I am trying to understand a proof in B. O'Neill's Semi-Riemanian Geometry. Specifically, I am trying to understand 12. Theorem which in my book is on page 8. The proof is to the theorem that the set $\{\partial_1, \ldots \partial_n \}$ forms a basis in $TpM$.
Let $\xi(\mathcal U)$ be a chart defined on an open set $\mathcal U$, and let $\xi(\mathcal U) = \{q \in \mathbb{R}^n : |q| < \epsilon \}$ for some $\epsilon > 0$. Let $g$ be a smooth function.

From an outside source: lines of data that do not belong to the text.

In experiments on Gd3Ga5O12 (Ia-3d), the band gap is 5.7 eV (garnet, 298 K). According to PBE+D3, GGG (Gd3Ga5O12) in Ia-3d has a computed E_g of 3.3 eV.
When Cu2O(SO4) (C2/m) is measured, the volume is 11.94 Å³/atom (diffraction). At the revPBE level, dolerophanite (copper(II) oxysulfate) shows a V/N of 13 Å³ per atom.
Experimentally, LiAl (Fd-3m) has a formation enthalpy of -48.6 kJ/mol (experimental value quoted from Barin's thermochemical tables). At the PBE0 level, B32 lithium aluminide shows a heat of formation of -0.2 eV per atom.
In experiments on Sb2Te3 (R-3m), the bulk modulus is 36.1 GPa (alpha, rhombohedral, powder, equation of state from earlier experiments). According to r²SCAN+rVV10, Reuss's bound, as under hydrostatic pressure, rhombohedral Sb2Te3 in R-3m has a bulk elastic modulus of 28 GPa.
According to DFT-PBEsol, lanthanum dititanate (La2Ti2O7) in P2_1 has a heat of formation of -3.4 eV per atom.
Measurements on YbS (Fm-3m) find a = 5.694 Å. At the revPBE+D3 level, rock-salt ytterbium(II) sulfide shows an a of 5.466 Å.
In experiments on SiAs2 (Pa-3), the volume is 18.21 Å³/atom (diffraction). According to DFT (r2SCAN), pyrite-type silicon diarsenide has a V/N of 18 Å³ per atom.
In experiments on Fe2MnSi (Fm-3m), the volume is 10.92 Å³/atom (diffraction). At the OFR2 level, Fe2MnSi in Fm-3m shows a V/N of 11 Å³ per atom.
Measurements on NaOsO3 (Pnma) find a bulk modulus of 152 GPa (orthorhombic perovskite, synchrotron XRD compression to 41 GPa). At the DFT (LDA) level, NaOsO3 in Pnma shows a bulk elastic modulus of 170 GPa.
In the lab, CsSmGeSe4 (P212121) shows a band gap of 2.2 eV (orthorhombic). At the DD-r²SCANH level, CsSmGeSe4 in P2_12_12_1 (on the r2SCAN+rVV10 structure) (remark: 4f levels left out) shows a computed E_g of 3.1 eV.
At the HSE06+D3 level, δ-dinickel silicide shows an elastic tensor component C33 of 418 GPa, an elastic tensor component C44 of 79.7 GPa and an elastic tensor component C66 of 104 GPa.
At the r²SCAN0 level, perovskite KMgF3 in Pm-3m shows a frequency of the highest optical mode at Γ with LO–TO splitting of 579 cm-1.
As measured, TiNiSb (F-43m) has a = 5.878 Å (diffraction). According to DFT (r2SCAN), half-Heusler TiNiSb has an a of 5.921 Å.
According to DFT-PBEsol, CeRu2Si2 in I4/mmm has a spin magnetic moment μ_S on the cerium atom of 0.26 μ_B.
According to MS2, palladium monohydride (PdH) in Fm-3m has a heat of formation of 0.0 eV per atom.
At the DFT (r2SCAN) level, double perovskite Ba2MgWO6 in Fm-3m (remark: of the electrons alone, at long wavelengths) shows a n of 2.05.
In experiments on NbF5 (C2/m), the formation enthalpy is -432 kcal/mol, or -3.12 eV/atom (298 K). At the DFT-PBE level, niobium(V) fluoride (NbF5) in C2/m (remark: it relaxed far from the starting structure) shows a heat of formation of -3.1 eV per atom.
As measured, CoP3 (Im-3) has a formation enthalpy of -64 kcal/mol (298 K). According to BEEF-vdW, with its ensemble's spread, cobalt triphosphide (CoP3) in Im-3 has a heat of formation of -0.4 eV per atom.
According to DFT-PBE, defect chalcopyrite HgGa2Se4 in I-4 has a V/N of 27 Å³ per atom.
When Zr3Au (Pm-3n) is measured, the volume is 20.64 Å³/atom (diffraction). According to vdW-DF-cx, A15 Zr3Au has a V/N of 20 Å³ per atom.
As measured, Ca2CuO3 (Immm) has a band gap of 1.7 eV (electron spectroscopy). According to r²SCANh, Ca2CuO3 in Immm has a computed E_g of 2.7 eV.
According to B3LYP, lithium orthomolybdate (Li2MoO4) in R-3 (remark: of the electrons alone, at long wavelengths) has a n of 1.63 and a n_max − n_min of 0.00735.
Experimentally, CsIO3 (R3m) has a band gap of 4.2 eV (powder). At the QSGW with the vertex level, CsIO3 in R3m (on the r2SCAN structure) shows a computed E_g of 6.0 eV.
According to DFT-PBEsol, scheelite strontium tungsten oxide in I4_1/a has a computed E_g of 4.4 eV.
According to PBE0, Li2PbGeS4 in I-42m has a computed E_g (direct) of 3.76 eV.
At the revPBE level, L12 CoPt3 shows a bulk elastic modulus of 218 GPa.
According to revTPSS, O'3-sodium nickel dioxide in C2/m has a heat of formation of -1.1 eV per atom.
According to PBE+D3, zincochromite (zinc chromite) (remark: the highest polar mode's) has a zone-center transverse-optic mode frequency ω_TO of 592 cm-1.
In the lab, Ni4B3 (Pnma) shows a formation enthalpy of -179.1 kJ/mol (orthorhombic, 298 K). According to PET-OMat (a learned potential that was trained on PBE), at its own relaxed structure and not DFT's, o-Ni4B3 has a heat of formation of -0.3 eV per atom.
According to G0W0@r²SCAN, barium manganese trioxide (BaMnO3) in P6_3mc (on the r2SCAN+U structure) has a computed E_g of 3.9 eV.
In the lab, YF3 (Pnma) shows a volume of 11.96 Å³/atom (diffraction). At the BEEF-vdW level, orthorhombic yttrium(III) fluoride in Pnma shows a V/N of 13 Å³ per atom.
According to r²SCAN, corrected for spin-orbit coupling, KAg2SbS4 in I-42m has a heat of formation of -0.5 eV per atom.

Suppose $0 \leq t \leq 1$.
My problem begins right at the start of the proof where he says to define $$g_i(q) := \int_0^1 \frac{\partial g}{\partial u^i}(tq) dt$$ Where did this function come from? What does it even mean? What is the reason for the $tq$ argument and not just $t$?
Then he states that using the Fundamental Theorem of Calculus, one can obtain: $$g = g(0) + \sum g_i u^i$$
And the proof goes on from there. I think I understand how to get the second equation using the Fundamental Theorem of Calculus, but I have no idea where that integral came from or what it means and that is where I need help. (I know I can just treat it as a definition, but it drives me crazy if I can't see where it came from and understand it.)

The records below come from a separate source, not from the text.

According to optB88-vdW//rev-vdW-DF2, Ti(NH)F$_{4}$* → Ti(HF)NF$_{3}$* on N/Ti-terminated TiN(100) (remark: the same calculation in rev-vdW-DF2 missed its lab check) has an activation energy (E$_{a}$) relative to the adsorbed reactant state of 1.88 eV.
At the RPBE//rev-vdW-DF2 level, the dissociation of adsorbed MoO$_{2}$ into adsorbed MoO and O on Mo(110) (remark: the saddle has no imaginary mode on a rigid slab; an earlier saddle may be higher) shows an activation energy (E$_{a}$) relative to the adsorbed reactant state of 0.07 eV.
According to rev-vdW-DF2, the reaction CH2CH* → CH2* + CH* on Si-terminated NiSi2(111) (remark: this method missed its lab check) has an activation energy (E$_{a}$) relative to the adsorbed reactant state of 1.99 eV.
At the RPBE//rev-vdW-DF2 level, the dissociation of adsorbed NH$_{2}$NH into adsorbed NH$_{2}$N and H on Ru(10-15) shows an activation energy (E$_{a}$) relative to the adsorbed reactant state of 1.08 eV.
According to optB88-vdW//rev-vdW-DF2, the reaction AlF2* → AlF* + F* on Al-terminated Al3Ti(110) (remark: the same calculation in rev-vdW-DF2 missed its lab check) has an activation energy (E$_{a}$) relative to the adsorbed reactant state of 0.60 eV.
According to RPBE//rev-vdW-DF2, the reaction cyclo[CCCH2CH2CHCHCH2CH]* → cyclo[CCCH2CHCHCHCH2CH]* + H* on Rh(211) has an activation energy (E$_{a}$) relative to the adsorbed reactant state of 0.76 eV.
According to optB88-vdW//rev-vdW-DF2, the surface reaction Ir(cyclo[C(CHCH$_{3}$)CHCHCHCH])(ads) → Ir(ads) + cyclo[C(CHCH$_{3}$)CHCHCHCH](ads) on IrAl(110) (Al/Ir termination) (remark: the same calculation in rev-vdW-DF2 missed its lab check; a much lower path may exist) has an activation energy (E$_{a}$) relative to the adsorbed reactant state of 1.29 eV.
According to r2SCAN+rVV10//rev-vdW-DF2, splitting of chemisorbed BBB into adsorbed B2 and a boron adatom on Si-terminated CoSi$_{2}$(111) (remark: the same calculation in rev-vdW-DF2 missed its lab check; a pose that displaces a surface atom is lower; the saddle has no imaginary mode on a rigid slab; the surface itself rearranges; a lower path, on which other bonds change too, may exist) has an activation energy (E$_{a}$) relative to the adsorbed reactant state of 0.76 eV.
At the r2SCAN+rVV10//rev-vdW-DF2 level, splitting of cyclo[CH(SiH$_{2}$)CHCHCHCH]* into cyclopentadienyl* and SiH$_{2}$* on CsCl-type RuSi(110) with mixed Ru/Si termination (remark: the same calculation in rev-vdW-DF2 missed its lab check) shows an activation energy (E$_{a}$) relative to the adsorbed reactant state of 0.88 eV.
According to r2SCAN+rVV10//rev-vdW-DF2, the dissociation of adsorbed CHC(C)OH into adsorbed CHC(C)O and H on Ir(211) (remark: the same calculation in rev-vdW-DF2 missed its lab check) has an activation energy (E$_{a}$) relative to the adsorbed reactant state of 0.78 eV.
According to rev-vdW-DF2, SiCl$_{2}$I(ads) → SiCl$_{2}$(ads) + I(ads) on Si-terminated tetragonal MoSi$_{2}$(112) (remark: this method missed its lab check) has an activation energy (E$_{a}$) relative to the adsorbed reactant state of 0.12 eV.
According to rev-vdW-DF2, the dissociation of adsorbed CH$_{3}$CNCH$_{3}$ into adsorbed CH$_{3}$NCCH$_{2}$ and H on Cu(111) (remark: this method missed its lab check) has an activation energy (E$_{a}$) relative to the adsorbed reactant state of 1.50 eV.
According to r2SCAN+rVV10//rev-vdW-DF2, the reaction cyclo[C(CH)CCHCHCH]* → cyclo[CCCHCHCH]* + CH* on Al/Sc-terminated Al3Sc(111) (remark: the same calculation in rev-vdW-DF2 missed its lab check) has an activation energy (E$_{a}$) relative to the adsorbed reactant state of 1.21 eV.
According to r2SCAN+rVV10//rev-vdW-DF2, the fragmentation of adsorbed Ta(C$_{2}$H$_{4}$)I$_{4}$ into TaI$_{4}$ and C$_{2}$H$_{4}$ adspecies on Al-terminated Al$_{3}$Ta(110) (remark: the same calculation in rev-vdW-DF2 missed its lab check) has an activation energy (E$_{a}$) relative to the adsorbed reactant state of 0.41 eV.
According to optB88-vdW//rev-vdW-DF2, the dissociation of adsorbed CHNC into adsorbed CNC and H on Co(0001) (remark: the same calculation in rev-vdW-DF2 missed its lab check) has an activation energy (E$_{a}$) relative to the adsorbed reactant state of 0.70 eV.
At the optB88-vdW//rev-vdW-DF2 level, the reaction Cu(CH3N(CH3)CH2CH(CH2)O)(dmap)* → Cu(dmap)* + CH3N(CH3)CH2CH(CH2)O* on Al-terminated θ-CuAl2(001) (dmap: 1-dimethylamino-2-propoxide) (remark: the same calculation in rev-vdW-DF2 missed its lab check; a bond is so stretched that an adsorbate may be little more than its pieces; the barrier may be too low, as DFT didn't follow the whole path) shows an activation energy (E$_{a}$) relative to the adsorbed reactant state of 0.05 eV.
According to r2SCAN+rVV10//rev-vdW-DF2, the TaN(10-11) surface reaction CH$_{3}$C(CH$_{2}$)CH$_{2}$* → CH$_{3}$C(CH)CH$_{2}$* + H* (ε phase, N-terminated slab) (remark: the same calculation in rev-vdW-DF2 missed its lab check) has an activation energy (E$_{a}$) relative to the adsorbed reactant state of 0.86 eV.
At the rev-vdW-DF2 level, the surface reaction Mo(NH$_{2}$)Br$_{3}$(ads) → Mo(NH)Br$_{3}$(ads) + H(ads) on the Mo/N-terminated (001) plane of β-Mo$_{2}$N (remark: this method missed its lab check) shows an activation energy (E$_{a}$) relative to the adsorbed reactant state of 1.25 eV.
At the r2SCAN+rVV10//rev-vdW-DF2 level, the reaction HBr* → Br* + H* on Si-terminated C54-TiSi2(111) precovered with 18.4 Si per nm² (1.36 nm² cell) (remark: the same calculation in rev-vdW-DF2 missed its lab check on clean surfaces' barriers; the surface itself rearranges; the layer rearranges into a lower form than its reference; an adsorbed state may be short-lived; the layer is metastable; a lower path, on which other bonds change too, may exist) shows an activation energy (E$_{a}$) relative to the adsorbed reactant state of 0.43 eV and an E$_{TS}$ − E(separately adsorbed products) of 2.38 eV.
At the RPBE//rev-vdW-DF2 level, the reaction SiH3OC(CH3)(CHC(CH3)(O))* → SiH2OC(CH3)(CHC(CH3)(O))* + H* on Sc/Si-terminated ScSi(010) (axes c < a < b) (remark: the program warned about an electronic state; a lower, chelated state may have been missed; it probably has a faster way to split) shows an activation energy (E$_{a}$) relative to the adsorbed reactant state of 0.50 eV.
According to optB88-vdW//rev-vdW-DF2, RuHCl3* → RuCl3* + H* on the Al-terminated RuAl(100) surface (remark: the same calculation in rev-vdW-DF2 missed its lab check) has an activation energy (E$_{a}$) relative to the adsorbed reactant state of 1.31 eV.
According to r2SCAN+rVV10//rev-vdW-DF2, the CH$_{3}$OH* fragmentation step giving CH$_{3}$* + OH* on a CoSi(100) slab with an Co/Si mixed termination (remark: the same calculation in rev-vdW-DF2 missed its lab check; the energy of spin polarization is rev-vdW-DF2's; the slab's lower magnetic state isn't used) has an activation energy (E$_{a}$) relative to the adsorbed reactant state of 1.62 eV and a TS energy vs. gas-phase reactant of 0.62 eV.
At the optB88-vdW//rev-vdW-DF2 level, the decomposition of chemisorbed or physisorbed CCN to surface-bound C2 and N on Al/Co-terminated CoAl(110) (remark: the same calculation in rev-vdW-DF2 missed its lab check) shows an activation energy (E$_{a}$) relative to the adsorbed reactant state of 1.48 eV.
According to RPBE//rev-vdW-DF2, the decomposition of chemisorbed or physisorbed HfHCl to surface-bound HfCl and H on Hf/N-terminated HfN(100) has an activation energy (E$_{a}$) relative to the adsorbed reactant state of 1.36 eV.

Note that $g:\xi(\mathscr U)\subset \Bbb R^n\to\Bbb R$ where $\xi(\mathscr U)=\{q\in\Bbb R^n:\lVert q\rVert<\varepsilon\}$. The Fundamental Theorem of Line Integrals states that $$ g(q)-g(0) =\int_0^1\nabla g\bigl(\mathbf{r}(t)\bigr)\cdot \mathbf r^\prime(t)\,dt\tag{1} $$ for any $q\in\xi(\mathscr U)$ where $\mathbf r(t)$ is any curve in $\xi(\mathscr U)$ with $\mathbf{r}(0)=0$ and $\mathbf{r}(1)=q$. Since $\xi(\mathscr U)$ is convex we can take $\mathbf{r}(t)=t\cdot q$. If $u^1,\dotsc,u^n:\Bbb R^n\to\Bbb R$ are the coordinate functions, then \begin{align*} \nabla g &= \left\langle \frac{\partial g}{\partial u^1},\dotsc,\frac{\partial g}{\partial u^n} \right\rangle & \mathbf{r}(t) &= \left\langle t\cdot u^1(q),\dotsc,t\cdot u^n(q) \right\rangle \end{align*} It follows that $$ \mathbf{r}^\prime(t)= \left\langle u^1(q),\dotsc,u^n(q) \right\rangle $$ Now (1) takes the form \begin{align*} g(q) &= g(0)+\int_0^1\nabla g\bigl(\mathbf{r}(t)\bigr)\cdot \mathbf r^\prime(t)\,dt \\ &= g(0)+\int_0^1 \left\langle \frac{\partial g}{\partial u^1}(t\cdot q),\dotsc,\frac{\partial g}{\partial u^n}(t\cdot q) \right\rangle\cdot \left\langle u^1(q),\dotsc,u^n(q) \right\rangle\,dt \\ &= g(0)+ \left\langle \int_0^1\frac{\partial g}{\partial u^1}(t\cdot q)\,dt,\dotsc,\int_0^1\frac{\partial g}{\partial u^n}(t\cdot q)\,dt \right\rangle\cdot \left\langle u^1(q),\dotsc,u^n(q) \right\rangle \\ &= g(0)+\bigl\langle g_1(q),\dotsc,g_n(q)\bigr\rangle\cdot\bigl\langle u^1(q),\dotsc,u^n(q) \bigr\rangle \\ &=g(0)+g_1(q)\cdot u^1(q)+\dotsb+g_n(q)\cdot u^n(q) \\ &=g(0)+\sum g_i(q)\cdot u^i(q) \end{align*} Hence $ g=g(0)+\sum g_i\cdot u^i $ as advertised.